Insane Illusionist

The Dark Shadows novels supplemented my early watching of the television series.  It’s funny, but when I remember watching the show, in my mind I watched it alone.  During a conversation with one of my brothers recently, he assured me that he had watched the show too, pointing to the selectiveness of memory.  What I do know is that I was the only one who read the novels.  I bought them when I could find them used, and I kept them in an old pasteboard suitcase (we had no bookshelves and my parents didn’t read).  I didn’t have the entire collection by a long shot and I can honestly say I don’t know which ones I read back then.  I am now, however, two novels from finishing the entire series—a project I began around 2006.

Barnabas, Quentin and the Mad Magician follows the usual formula, although this time around Barnabas is temporarily cured of his vampire curse and Quentin doesn’t turn into a werewolf at all.  They are on friendly terms and both are being set up by the rather obvious antagonist, the mad magician.  I guess you can begin to see the series winding down.  Most of the thirty-two stories are broadly similar and the writing is that rushed, breathless kind that seems characteristic of those who make a living delivering pulp fiction.  There have always been people like me who will buy it.  That’s the reason I typically use the phrase “guilty pleasure” when describing these novels.
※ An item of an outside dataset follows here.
DD-RSH-CAM, on the same lattice but without dispersion forces. The perfect cell's atoms hardly moved. The valence-band top is the perfect cell's highest level, moved by DD-RSH-CAM's step from its k-point to the true top, and the gap of 2.8 eV is DD-RSH-CAM's by our DFT code. DD-RSH-CAM's share of exact exchange falls from 100% at short range to 13% at long range, which is the inverse of the crystal's electronic permittivity, and is half way between at 0.4 Å.", "At each structure's end our DFT code searched for a lower electronic state, with the net spin free. The atoms were held in that search, so it can miss a state that is lower only once they have moved. For the states that count it found none more than 0.03 eV lower.", "With r²SCAN+rVV10, VASP also relaxed the states that are stable or nearly so in a larger supercell, of 128 atoms whose images lie 17.2 Å apart, and corrected them likewise. That changed their energies by −0.04 eV at +2, +0.07 eV at +1, +0.10 eV at 0, −0.01 eV at −1 and +0.05 eV at −2. DD-RSH-CAM wasn't run in that cell, and its energies at those charges are given the same changes. A still larger cell might move a level by up to as much again, either way. Any other charge takes the change of the nearest one that was repeated.", "As the Fermi level rises through the gap, the defect's charge goes from +2 to +1, then 0, then −1. (+2/+1) lies 0.04 eV above the valence-band top and 2.77 eV below the conduction-band bottom. (+1/0) lies 0.53 eV above the valence-band top and 2.28 eV below the conduction-band bottom. (0/−1) lies 1.05 eV above the valence-band top and 1.75 eV below the conduction-band bottom.", "Counting from the valence-band top, the study from r²SCAN+rVV10's energies, in HSE06's gap of 2.3 eV, has (+2/+1) at 0.19 eV; (+1/0) at 0.68 eV; (0/−1) at 1.15 eV. That puts (+2/+1) 2.14 eV, (+1/0) 1.64 eV and (0/−1) 1.18 eV below HSE06's conduction-band bottom.", "At a charge of 0, with two unpaired electrons and 82% of the atoms' spin on one Ru, it has 4 Te at 2.57 to 2.64 Å, where Zn had 4 Te at 2.63 Å. At a charge of +1, with one unpaired electron and 80% of the atoms' spin on one Ru, it has 4 Te at 2.56 to 2.59 Å, where Zn had 4 Te at 2.63 Å. At a charge of −1, with three unpaired electrons and 80% of the atoms' spin on one Ru, it has 4 Te at 2.67 Å, where Zn had 4 Te at 2.63 Å. At a charge of +2, it has 4 Te at 2.53 Å, where Zn had 4 Te at 2.63 Å.", "The defect's own relaxation in DD-RSH-CAM gained 0.04 eV at +2, 0.03 eV at +1, 0.01 eV at 0, 0.01 eV at −1, 0.01 eV at −2, 0.02 eV at −3 and 0.05 eV at −4.", "At a charge of 0 the defect can capture an electron from the conduction-band bottom, which frees 1.75 eV. The atoms then move, by 3.0 amu^½ Å in mass-weighted distance, and give 0.21 eV to phonons, so the emission peaks at 1.54 eV. Of that relaxation, 0.05 eV is the correction for the cell's size, mostly for the ions' polarisation beyond it. The motion and its forces are only those within the cell. By the forces that set off that motion, the phonons' mean energy is 21 meV, and so the Huang–Rhys factor is 9.7. That makes the band 0.16 eV wide at half its height in the cold, and 0.25 eV at 300 K. The two states' parabolas cross 2.9 eV up, which is the classical barrier to capture without light. Any error in DD-RSH-CAM's gap passes into these energies. Stiff modes rule the phonons' mean energy, so the Huang–Rhys factor is a lower bound. This isn't the light of a transition within Ru's own d or f shells, which wasn't calculated. This hybrid's light, as it's calculated here, wasn't checked against measurement.", "Where Ru has a partly filled d or f shell, its levels are less sure, since its starting structures and spins come from semilocal functionals, and a hybrid too can misplace such a shell. That near the valence-band top, and at so high a charge, (+2/+1) may not lie in the gap at all, given the error of the correction for the cell's size."]}, "run_times": ["HSE06 single point, with a search for lower states, in our DFT code, 2 runs (54 atoms): 336 to 549 s each on 8 vCPUs (AMD EPYC, Intel Xeon).", "HSE06 relaxation, with a search for lower states, in our DFT code, 9 runs (54 atoms): 258 to 2,155 s each on 8 vCPUs (AMD EPYC, Intel Xeon).", "HSE06 band edges of the host in our DFT code (2 atoms): 20 s on 16 vCPUs (AMD EPYC).", "DD-RSH-CAM single point, with a search for lower states, in our DFT code, 2 runs (54 atoms): 446 to 678 s each on 8 vCPUs (AMD EPYC, Intel Xeon).", "DD-RSH-CAM relaxation, with a search for lower states, in our DFT code, 9 runs (54 atoms): 323 to 6,975 s each on 8 vCPUs (AMD EPYC, Intel Xeon).", "DD-RSH-CAM band edges of the host in our DFT code (2 atoms): 23 s on 16 vCPUs (AMD EPYC).", "HSE06 single point of a reference in our DFT code, 2 runs (2 atoms): 20 to 35 s each on 8 vCPUs (AMD EPYC).", "r²SCAN+rVV10 single point, with a search for lower states, in our DFT code, 5 runs (54 atoms): 80 to 107 s each on 8 vCPUs (AMD EPYC, Intel Xeon).", "r²SCAN+rVV10 single point of a reference in our DFT code, 2 runs (2 atoms): 4 s each on 8 vCPUs (AMD EPYC).", "G₀W₀ of the host in our DFT code (2 atoms): 16 s on 16 vCPUs (Intel Xeon).", "G₀W₀ of a doped supercell in our DFT code (54 atoms): 121 s on 16 vCPUs (AMD EPYC)."]}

As I note in my YouTube video on the phenomenon, Dark Shadows was quite popular in its day.  It’s what we might now call a cultural meme.  Television series, novels, two movies, comic books, lunch boxes—the whole coffin.  The monsters were likable.  That was true of some of the greats—you felt sympathetic toward them.  As horror began to “grow up” the monsters often became entirely reprehensible, with no redeeming qualities.  So as Barnabas and Quentin do their best to expose the true monster, their supernatural powers currently on hold, they have to rely on their money and connections.  Even at the end the “confession” is made suspect by the longer tacked on ending.  If you’ve read enough of these, you grow suspicious when there are ten pages left after the antagonist dies.  Stories such as this aren’t great literature, but they do fill a gap in the world of monsters that nostalgia leaves for those who knew Dark Shadows in the late sixties.